The City Tech Ursula C. Schwerin Library prepared approximately 400 linear feet of shelving space for the collection as shown to the left before the collection began to be moved from Alan and Jason’s offices where the books had been temporarily stored during this phase of the collection’s preparation.
After moving nearly all of the magazine component of the collection into the Archives, the shelves take on new life with Amazing Stories, Astounding, Asimov’s, the Magazine of Fantasy and Science Fiction, If, Galaxy, and much more!
Close-ups of the magazines on the shelves:
The rows of shelves begin to fill with the Science Fiction Collection’s magazines.
On March 3, 2016, the Science Fiction Collection arrived at the City Tech loading dock. With help from City Tech’s Buildings and Grounds personnel, Alan Lovegreen and Jason Ellis moved the boxed collection into their offices while the City Tech Library prepared the archives space to receive the collection.
Thanks to our understanding officemates and colleagues, about half of the collection’s 145 boxes were stored temporarily in Alan Lovegreen’s office.
And, the other half were stored in Jason Ellis’ office.
In January 2016, an anonymous donor with a large, completist collection of Science Fiction magazines (focusing on the 1950s to the present but going as far back as the 1930s and 1940s), novels, and criticism approached Prof. Alan Lovegreen about the possibility of City Tech accepting the collection as a gift.

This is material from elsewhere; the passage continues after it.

0.6712, 0.4159, 0.8267], ["O", 0.1499, 0.0891, 0.8375], ["O", 0.842, 0.1666, 0.9641], ["Mg", 0.0115, 0.0381, 0.87], ["Mg", 0.3405, 0.6905, 0.8709], ["O", 0.8346, 0.187, 0.6198], ["O", 0.4264, 0.8002, 0.9072], ["O", 0.0355, 0.4225, 0.7877], ["Mg", 0.6606, 0.1645, 0.6418], ["O", 0.4979, 0.4968, 0.6207], ["La", 0.1971, 0.272, 0.9423], ["O", 0.4166, 0.1261, 0.8726], ["O", 0.9275, 0.6072, 0.9163], ["O", 0.2471, 0.3377, 0.6756], ["O", 0.1505, 0.3607, 0.8431], ["O", 0.5006, 0.1716, 0.6691], ["La", 0.0896, 0.494, 0.7153], ["O", 0.3184, 0.658, 0.6209], ["La", 0.9225, 0.826, 0.9313], ["Mg", 0.3274, 0.4916, 0.6414], ["O", 0.1587, 0.344, 0.6198], ["O", 0.6682, 0.8207, 0.9643], ["O", 0.0062, 0.4996, 0.9652], ["O", 0.1253, 0.6443, 0.8712], ["O", 0.5545, 0.8624, 0.7355], ["La", 0.7775, 0.0369, 0.7166], ["O", 0.2017, 0.471, 0.9136], ["O", 0.0339, 0.0129, 0.6928], ["O", 0.4688, 0.683, 0.7849], ["O", 0.6634, 0.3333, 0.9643], ["O", 0.0112, 0.0207, 0.964], ["La", 0.2145, 0.8988, 0.8544], ["O", 0.6582, 0.1643, 0.7273], ["O", 0.7788, 0.7699, 0.7485], ["O", 0.3372, 0.6564, 0.9648], ["La", 0.6818, 0.9975, 0.9322], ["La", 0.9417, 0.1338, 0.811], ["La", 0.4067, 0.972, 0.733], ["O", 0.0969, 0.1832, 0.8987], ["La", 0.6908, 0.3677, 0.7009], ["O", 0.5752, 0.4683, 0.6765], ["Mg", 0.3969, 0.6796, 0.7466], ["La", 0.6175, 0.0845, 0.8597], ["O", 0.5065, 0.0099, 0.9626], ["La", 0.1877, 0.6809, 0.9313], ["La", 0.2591, 0.4516, 0.7997]]}, "structure_after_r2scan": {"lattice_angstrom": [[9.228, 5.328, 0.0], [-9.228, 5.328, 0.0], [0.0, 0.0, 46.845]], "sites_fractional": [["Si", 0.9996, 0.4989, 0.5762], ["Si", 0.168, 0.8402, 0.5853], ["Si", 0.0018, 0.0042, 0.5881], ["Si", 0.1673, 0.3353, 0.5852], ["Si", 0.3322, 0.6654, 0.5861], ["Si", 0.3347, 0.1703, 0.585], ["Si", 0.5022, 0.5002, 0.5856], ["Si", 0.6638, 0.8336, 0.5866], ["Si", 0.4995, 0.0004, 0.5845], ["Si", 0.6658, 0.3311, 0.5859], ["Si", 0.8368, 0.6696, 0.5852], ["Si", 0.8312, 0.1678, 0.5854], ["C", 0.1666, 0.669, 0.5721], ["C", 0.3338, 0.0026, 0.5714], ["C", 0.1664, 0.1685, 0.5722], ["C", 0.3348, 0.5013, 0.5721], ["C", 0.4972, 0.832, 0.5719], ["C", 0.5025, 0.3353, 0.5716], ["C", 0.6684, 0.668, 0.5724], ["C", 0.8333, 0.001, 0.5732], ["C", 0.6664, 0.1673, 0.5713], ["C", 0.8323, 0.4995, 0.5716], ["C", 0.0009, 0.8373, 0.5723], ["C", 0.0, 0.3325, 0.5708], ["Si", 0.1674, 0.6678, 0.5305], ["Si", 0.3332, 0.0008, 0.5314], ["Si", 0.1665, 0.1666, 0.5319], ["Si", 0.3345, 0.5002, 0.5317], ["Si", 0.4998, 0.8326, 0.5317], ["Si", 0.5002, 0.3332, 0.5315], ["Si", 0.667, 0.6674, 0.5319], ["Si", 0.8331, 0.9995, 0.5323], ["Si", 0.6659, 0.1662, 0.5314], ["Si", 0.8321, 0.4995, 0.5304], ["Si", 0.0001, 0.8353, 0.5319], ["Si", 0.9998, 0.332, 0.5302], ["C", 0.1667, 0.5, 0.5179], ["C", 0.3333, 0.8333, 0.5179], ["C", 0.1667, 1.0, 0.5179], ["C", 0.3333, 0.3333, 0.5179], ["C", 0.5, 0.6667, 0.5179], ["C", 0.5, 0.1667, 0.5179], ["C", 0.6667, 0.5, 0.5179], ["C", 0.8333, 0.8333, 0.5179], ["C", 0.6667, 1.0, 0.5179], ["C", 0.8333, 0.3333, 0.5179], ["C", 0.0, 0.6667, 0.5179], ["C", 0.0, 0.1667, 0.5179], ["Si", 0.1667, 0.5, 0.4775], ["Si", 0.3333, 0.8333, 0.4775], ["Si", 0.1667, 1.0, 0.4775], ["Si", 0.3333, 0.3333, 0.4775], ["Si", 0.5, 0.6667, 0.4775], ["Si", 0.5, 0.1667, 0.4775], ["Si", 0.6667, 0.5, 0.4775], ["Si", 0.8333, 0.8333, 0.4775], ["Si", 0.6667, 1.0, 0.4775], ["Si", 0.8333, 0.3333, 0.4775], ["Si", 0.0, 0.6667, 0.4775], ["Si", 0.0, 0.1667, 0.4775], ["C", 0.1667, 0.6667, 0.464], ["C", 0.3333, 0.0, 0.464], ["C", 0.1667, 0.1667, 0.464], ["C", 0.3333, 0.5, 0.464], ["C", 0.5, 0.8333, 0.464], ["C", 0.5, 0.3333, 0.464], ["C", 0.6667, 0.6667, 0.464], ["C", 0.8333, 0.0, 0.464], ["C", 0.6667, 0.1667, 0.464], ["C", 0.8333, 0.5, 0.464], ["C", 0.0, 0.8333, 0.464], ["C", 0.0, 0.3333, 0.464], ["Si", 0.1667, 0.6667, 0.4237], ["Si", 0.3333, 0.0, 0.4237], ["Si", 0.1667, 0.1667, 0.4237], ["Si", 0.3333, 0.5, 0.4237], ["Si", 0.5, 0.8333, 0.4237], ["Si", 0.5, 0.3333, 0.4237], ["Si", 0.6667, 0.6667, 0.4237], ["Si", 0.8333, 0.0, 0.4237], ["Si", 0.6667, 0.1667, 0.4237], ["Si", 0.8333, 0.5, 0.4237], ["Si", 0.0, 0.8333, 0.4237], ["Si", 0.0, 0.3333, 0.4237], ["C", 1.0, 0.5, 0.4104], ["C", 0.1667, 0.8333, 0.4104], ["C", 0.0, 0.0, 0.4104], ["C", 0.1667, 0.3333, 0.4104], ["C", 0.3333, 0.6667, 0.4104], ["C", 0.3333, 0.1667, 0.4104], ["C", 0.5, 0.5, 0.4104], ["C", 0.6667, 0.8333, 0.4104], ["C", 0.5, 1.0, 0.4104], ["C", 0.6667, 0.3333, 0.4104], ["C", 0.8333, 0.6667, 0.4104], ["C", 0.8333, 0.1667, 0.4104], ["Si", 1.0, 0.5, 0.37], ["Si", 0.1667, 0.8333, 0.37], ["Si", 0.0, 0.0, 0.37], ["Si", 0.1667, 0.3333, 0.37], ["Si", 0.3333, 0.6667, 0.37], ["Si", 0.3333, 0.1667, 0.37], ["Si", 0.5, 0.5, 0.37], ["Si", 0.6667, 0.8333, 0.37], ["Si", 0.5, 1.0, 0.37], ["Si", 0.6667, 0.3333, 0.37], ["Si", 0.8333, 0.6667, 0.37], ["Si", 0.8333, 0.1667, 0.37], ["C", 0.1667, 0.6667, 0.3565], ["C", 0.3333, 0.0, 0.3565], ["C", 0.1667, 0.1667, 0.3565], ["C", 0.3333, 0.5, 0.3565], ["C", 0.5, 0.8333, 0.3565], ["C", 0.5, 0.3333, 0.3565], ["C", 0.6667, 0.6667, 0.3565], ["C", 0.8333, 0.0, 0.3565], ["C", 0.6667, 0.1667, 0.3565], ["C", 0.8333, 0.5, 0.3565], ["C", 0.0, 0.8333, 0.3565], ["C", 0.0, 0.3333, 0.3565], ["H", 0.1667, 0.6667, 0.3337], ["H", 0.3333, 0.0, 0.3337], ["H", 0.1667, 0.1667, 0.3337], ["H", 0.3333, 0.5, 0.3337], ["H", 0.5, 0.8333, 0.3337], ["H", 0.5, 0.3333, 0.3337], ["H", 0.6667, 0.6667, 0.3337], ["H", 0.8333, 0.0, 0.3337], ["H", 0.6667, 0.1667, 0.3337], ["H", 0.8333, 0.5, 0.3337], ["H", 0.0, 0.8333, 0.3337], ["H", 0.0, 0.3333, 0.3337], ["Si", 0.0041, 0.5015, 1.0], ["Si", 0.1633, 0.8328, 0.9977], ["Si", 0.9975, 0.0004, 0.9987], ["Si", 0.1664, 0.3343, 0.0099], ["Si", 0.3343, 0.6667, 0.9995], ["Si", 0.3362, 0.1645, 0.9991], ["Si", 0.4954, 0.4936, 0.9998], ["Si", 0.6645, 0.8276, 0.9993], ["Si", 0.5011, 0.9998, 0.9978], ["Si", 0.6658, 0.3308, 0.9995], ["Si", 0.8289, 0.6632, 0.0003], ["Si", 0.8331, 0.1639, 0.9988], ["C", 0.1682, 0.6685, 0.0129], ["C", 0.3324, 0.9974, 0.0121], ["C", 0.1676, 0.1661, 0.0129], ["C", 0.3334, 0.5008, 0.0147], ["C", 0.5003, 0.8332, 0.0126], ["C", 0.4997, 0.3304, 0.0134], ["C", 0.6622, 0.6615, 0.0135], ["C", 0.8318, 0.9974, 0.0129], ["C", 0.6672, 0.1654, 0.0127], ["C", 0.8341, 0.4981, 0.0132], ["C", 0.9979, 0.8335, 0.0125], ["C", 0.9981, 0.3319, 0.0139], ["Si", 0.1671, 0.6681, 0.0531], ["Si", 0.3338, 0.9992, 0.0528], ["Si", 0.1669, 0.1656, 0.0545], ["Si", 0.3343, 0.5013, 0.055], ["Si", 0.5, 0.8341, 0.053], ["Si", 0.5007, 0.3326, 0.0534], ["Si", 0.666, 0.6656, 0.0535], ["Si", 0.8321, 0.9986, 0.0531], ["Si", 0.6662, 0.1657, 0.053], ["Si", 0.8334, 0.4999, 0.0534], ["Si", 0.9992, 0.8331, 0.053], ["Si", 0.9985, 0.3331, 0.0547], ["C", 0.1667, 0.5, 0.0671], ["C", 0.3333, 0.8333, 0.0671], ["C", 0.1667, 1.0, 0.0671], ["C", 0.3333, 0.3333, 0.0671], ["C", 0.5, 0.6667, 0.0671], ["C", 0.5, 0.1667, 0.0671], ["C", 0.6667, 0.5, 0.0671], ["C", 0.8333, 0.8333, 0.0671], ["C", 0.6667, 1.0, 0.0671], ["C", 0.8333, 0.3333, 0.0671], ["C", 0.0, 0.6667, 0.0671], ["C", 0.0, 0.1667, 0.0671], ["Si", 0.1667, 0.5, 0.1075], ["Si", 0.3333, 0.8333, 0.1075], ["Si", 0.1667, 1.0, 0.1075], ["Si", 0.3333, 0.3333, 0.1075], ["Si", 0.5, 0.6667, 0.1075], ["Si", 0.5, 0.1667, 0.1075], ["Si", 0.6667, 0.5, 0.1075], ["Si", 0.8333, 0.8333, 0.1075], ["Si", 0.6667, 1.0, 0.1075], ["Si", 0.8333, 0.3333, 0.1075], ["Si", 0.0, 0.6667, 0.1075], ["Si", 0.0, 0.1667, 0.1075], ["C", 0.1667, 0.6667, 0.121], ["C", 0.3333, 0.0, 0.121], ["C", 0.1667, 0.1667, 0.121], ["C", 0.3333, 0.5, 0.121], ["C", 0.5, 0.8333, 0.121], ["C", 0.5, 0.3333, 0.121], ["C", 0.6667, 0.6667, 0.121], ["C", 0.8333, 0.0, 0.121], ["C", 0.6667, 0.1667, 0.121], ["C", 0.8333, 0.5, 0.121], ["C", 0.0, 0.8333, 0.121], ["C", 0.0, 0.3333, 0.121], ["Si", 0.1667, 0.6667, 0.1613], ["Si", 0.3333, 0.0, 0.1613], ["Si", 0.1667, 0.1667, 0.1613], ["Si", 0.3333, 0.5, 0.1613], ["Si", 0.5, 0.8333, 0.1613], ["Si", 0.5, 0.3333, 0.1613], ["Si", 0.6667, 0.6667, 0.1613], ["Si", 0.8333, 0.0, 0.1613], ["Si", 0.6667, 0.1667, 0.1613], ["Si", 0.8333, 0.5, 0.1613], ["Si", 0.0, 0.8333, 0.1613], ["Si", 0.0, 0.3333, 0.1613], ["C", 1.0, 0.5, 0.1746], ["C", 0.1667, 0.8333, 0.1746], ["C", 0.0, 0.0, 0.1746], ["C", 0.1667, 0.3333, 0.1746], ["C", 0.3333, 0.6667, 0.1746], ["C", 0.3333, 0.1667, 0.1746], ["C", 0.5, 0.5, 0.1746], ["C", 0.6667, 0.8333, 0.1746], ["C", 0.5, 1.0, 0.1746], ["C", 0.6667, 0.3333, 0.1746], ["C", 0.8333, 0.6667, 0.1746], ["C", 0.8333, 0.1667, 0.1746], ["Si", 1.0, 0.5, 0.215], ["Si", 0.1667, 0.8333, 0.215], ["Si", 0.0, 0.0, 0.215], ["Si", 0.1667, 0.3333, 0.215], ["Si", 0.3333, 0.6667, 0.215], ["Si", 0.3333, 0.1667, 0.215], ["Si", 0.5, 0.5, 0.215], ["Si", 0.6667, 0.8333, 0.215], ["Si", 0.5, 1.0, 0.215], ["Si", 0.6667, 0.3333, 0.215], ["Si", 0.8333, 0.6667, 0.215], ["Si", 0.8333, 0.1667, 0.215], ["C", 0.1667, 0.6667, 0.2285], ["C", 0.3333, 0.0, 0.2285], ["C", 0.1667, 0.1667, 0.2285], ["C", 0.3333, 0.5, 0.2285], ["C", 0.5, 0.8333, 0.2285], ["C", 0.5, 0.3333, 0.2285], ["C", 0.6667, 0.6667, 0.2285], ["C", 0.8333, 0.0, 0.2285], ["C", 0.6667, 0.1667, 0.2285], ["C", 0.8333, 0.5, 0.2285], ["C", 0.0, 0.8333, 0.2285], ["C", 0.0, 0.3333, 0.2285], ["H", 0.1667, 0.6667, 0.2513], ["H", 0.3333, 0.0, 0.2513], ["H", 0.1667, 0.1667, 0.2513], ["H", 0.3333, 0.5, 0.2513], ["H", 0.5, 0.8333, 0.2513], ["H", 0.5, 0.3333, 0.2513], ["H", 0.6667, 0.6667, 0.2513], ["H", 0.8333, 0.0, 0.2513], ["H", 0.6667, 0.1667, 0.2513], ["H", 0.8333, 0.5, 0.2513], ["H", 0.0, 0.8333, 0.2513], ["H", 0.0, 0.3333, 0.2513], ["O", 0.4207, 0.3492, 0.9131], ["La", 0.4583, 0.8431, 0.6563], ["O", 0.4694, 0.5883, 0.8683], ["O", 0.1517, 0.8281, 0.9629], ["O", 0.3416, 0.1795, 0.6196], ["O", 0.213, 0.9964, 0.7432], ["O", 0.0076, 0.2411, 0.7157], ["La", 0.7047, 0.6903, 0.6538], ["O", 0.5044, 0.0038, 0.6191], ["O", 0.4805, 0.0168, 0.7806], ["O", 0.8452, 0.6581, 0.6196], ["O", 0.8811, 0.0988, 0.8589], ["O", 0.6687, 0.3308, 0.6208], ["O", 0.9101, 0.5198, 0.7344], ["La", 0.2243, 0.0204, 0.6566], ["Mg", 0.9338, 0.6298, 0.8765], ["Mg", 0.4954, 0.8586, 0.8052], ["La", 0.4961, 0.6192, 0.9267], ["La", 0.2868, 0.0842, 0.7934], ["O", 0.4542, 0.6379, 0.6709], ["O", 0.4631, 0.4758, 0.9661], ["O", 0.7078, 0.1888, 0.904], ["La", 0.0345, 0.6156, 0.7837], ["O", 0.0127, 0.014, 0.623], ["O", 0.3471, 0.4734, 0.733], ["La", 0.6147, 0.5269, 0.7658], ["O", 0.779, 0.494, 0.7902], ["Mg", 0.423, 0.4763, 0.6944], ["O", 0.9637, 0.4127, 0.6721], ["O", 0.8194, 0.6513, 0.9656], ["Mg", 0.8407, 0.492, 0.9491], ["O", 0.8095, 0.0762, 0.7677], ["O", 0.2241, 0.8123, 0.68], ["O", 0.7152, 0.2433, 0.8247], ["Mg", 0.5058, 0.3253, 0.643], ["La", 0.0287, 0.3475, 0.8812], ["O", 0.1581, 0.8358, 0.8074], ["O", 0.7085, 0.0349, 0.67], ["Mg", 0.6934, 0.8577, 0.7718], ["O", 0.7061, 0.8988, 0.8143], ["La", 0.7031, 0.7445, 0.8567], ["O", 0.9932, 0.8432, 0.878], ["O", 0.4233, 0.8486, 0.8434], ["O", 0.551, 0.327, 0.7415], ["La", 0.4999, 0.1903, 0.928], ["La", 0.0235, 0.625, 0.6479], ["O", 0.7287, 0.8087, 0.9059], ["La", 0.3583, 0.3136, 0.8655], ["La", 0.9905, 0.793, 0.7206], ["O", 0.3301, 0.1645, 0.9644], ["La", 0.1943, 0.2025, 0.7265], ["O", 0.2312, 0.6942, 0.746], ["O", 0.8895, 0.6664, 0.6793], ["O", 0.47, 0.3634, 0.8124], ["O", 0.7556, 0.5584, 0.8547], ["La", 0.7133, 0.2382, 0.7724], ["O", 0.6493, 0.8229, 0.621], ["O", 0.1704, 0.2105, 0.7783], ["La", 0.9956, 0.1934, 0.6562], ["O", 0.1728, 0.8418, 0.6201], ["Mg", 0.6761, 0.4091, 0.8261], ["O", 0.1693, 0.0863, 0.8381], ["O", 0.847, 0.1685, 0.9646], ["Mg", 0.0244, 0.0384, 0.8691], ["Mg", 0.3496, 0.6844, 0.8712], ["O", 0.8374, 0.1881, 0.6196], ["O", 0.4301, 0.7963, 0.9076], ["O", 0.0451, 0.4083, 0.7895], ["Mg", 0.6631, 0.1594, 0.6413], ["O", 0.4998, 0.4932, 0.6208], ["La", 0.2038, 0.272, 0.9421], ["O", 0.4232, 0.1161, 0.8744], ["O", 0.9346, 0.6072, 0.9166], ["O", 0.257, 0.3172, 0.6742], ["O", 0.172, 0.3653, 0.8443], ["O", 0.4969, 0.1618, 0.6692], ["La", 0.0878, 0.4812, 0.7161], ["O", 0.3152, 0.6543, 0.621], ["La", 0.9348, 0.8272, 0.931], ["Mg", 0.3291, 0.4871, 0.6408], ["O", 0.158, 0.3451, 0.6196], ["O", 0.6651, 0.8179, 0.9646], ["O", 0.0086, 0.4969, 0.9655], ["O", 0.1304, 0.6368, 0.8718], ["O", 0.5552, 0.8471, 0.7336], ["La", 0.782, 0.0209, 0.7164], ["O", 0.2096, 0.4683, 0.9142], ["O", 0.0319, 0.9993, 0.6929], ["O", 0.4783, 0.6771, 0.7845], ["O", 0.6659, 0.334, 0.9644], ["O", 0.0112, 0.0198, 0.964], ["La", 0.2229, 0.8922, 0.855], ["O", 0.66, 0.1494, 0.7253], ["O", 0.7889, 0.7694, 0.748], ["O", 0.3369, 0.6531, 0.9652], ["La", 0.6915, 0.9978, 0.9329], ["La", 0.9436, 0.1402, 0.8095], ["La", 0.4098, 0.9591, 0.7313], ["O", 0.1117, 0.1764, 0.8994], ["La", 0.6965, 0.355, 0.6999], ["O", 0.5823, 0.463, 0.6771], ["Mg", 0.4001, 0.6668, 0.7464], ["La", 0.626, 0.0789, 0.8601], ["O", 0.5105, 0.0091, 0.9629], ["La", 0.191, 0.6759, 0.9313], ["La", 0.2775, 0.4401, 0.8]]}, "definitions": "The barrier for holes is the channel's valence edge less the insulator's, and that for electrons is the insulator's conduction edge less the channel's. By our own rule, the glass's valence edge passes over one filled level for every 20 anions, which in oxides usually puts it 0.2 to 0.7 eV under the highest, and with nitrogen can put it further. Its conduction edge passes over up to as many empty levels that are spread over fewer than ten atoms.", "run_times": ["r²SCAN and HSE06 on the channel's crystal (8 atoms): 8 s on 16 vCPUs (Intel Xeon).", "melt, quench and vibrations of the glass with PET-MAD, 6 runs (101 atoms): 1,826 to 1,907 s each on 4 vCPUs (AMD EPYC).", "r²SCAN relaxation of the glass in the DFT code, 6 runs (101 atoms): 114 to 884 s each on 16 vCPUs (AMD EPYC, Intel Xeon).", "levels of the glass in the DFT code, once with HSE06 and twice with dielectric-dependent PBE0, 6 runs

Alan asked Prof. Jason Ellis to collaborate on a proposal to City Tech to fund the relocation of the collection to Brooklyn and making the collection available through the City Tech Library’s Archives and Special Collections.
After gaining the support of Chief Librarian Maura Smale, Archivist Keith Muchowski, and Librarian Anne Leonard, and presenting their proposal to English Chair Nina Bannett, Interim Dean of Arts and Sciences Justin Vazquez-Poritz, Provost Bonne August, and Special Assistant to the President Stephen Soiffer, Alan and Jason made a formal proposal to the City Tech Foundation for funding of the project.
The City Tech Foundation graciously approved and funded the proposed relocation of the donor’s generous gift of the Science Fiction collection to City Tech. Alan then began coordinating with the donor and a moving company to bring the books to Brooklyn, and in turn, with City Tech’s Buildings and Grounds to move the books into the Namm Building. The City Tech Library began preparing space inside their Archives and Special Collections to accommodate the donated collection.
In addition to the City Tech Foundation providing generous funding for the relocation of the collection to Brooklyn, NY, Dean Justin Vazquez-Poritz provided additional funding for the purchase of needed archival materials and boxes, which were delivered to the City Tech Library’s Archives and Special Collections.
The photos to the left, courtesy of the donor, capture in broad strokes the extent of the collection as it was before being prepared for relocation from the donor’s location to Brooklyn, NY.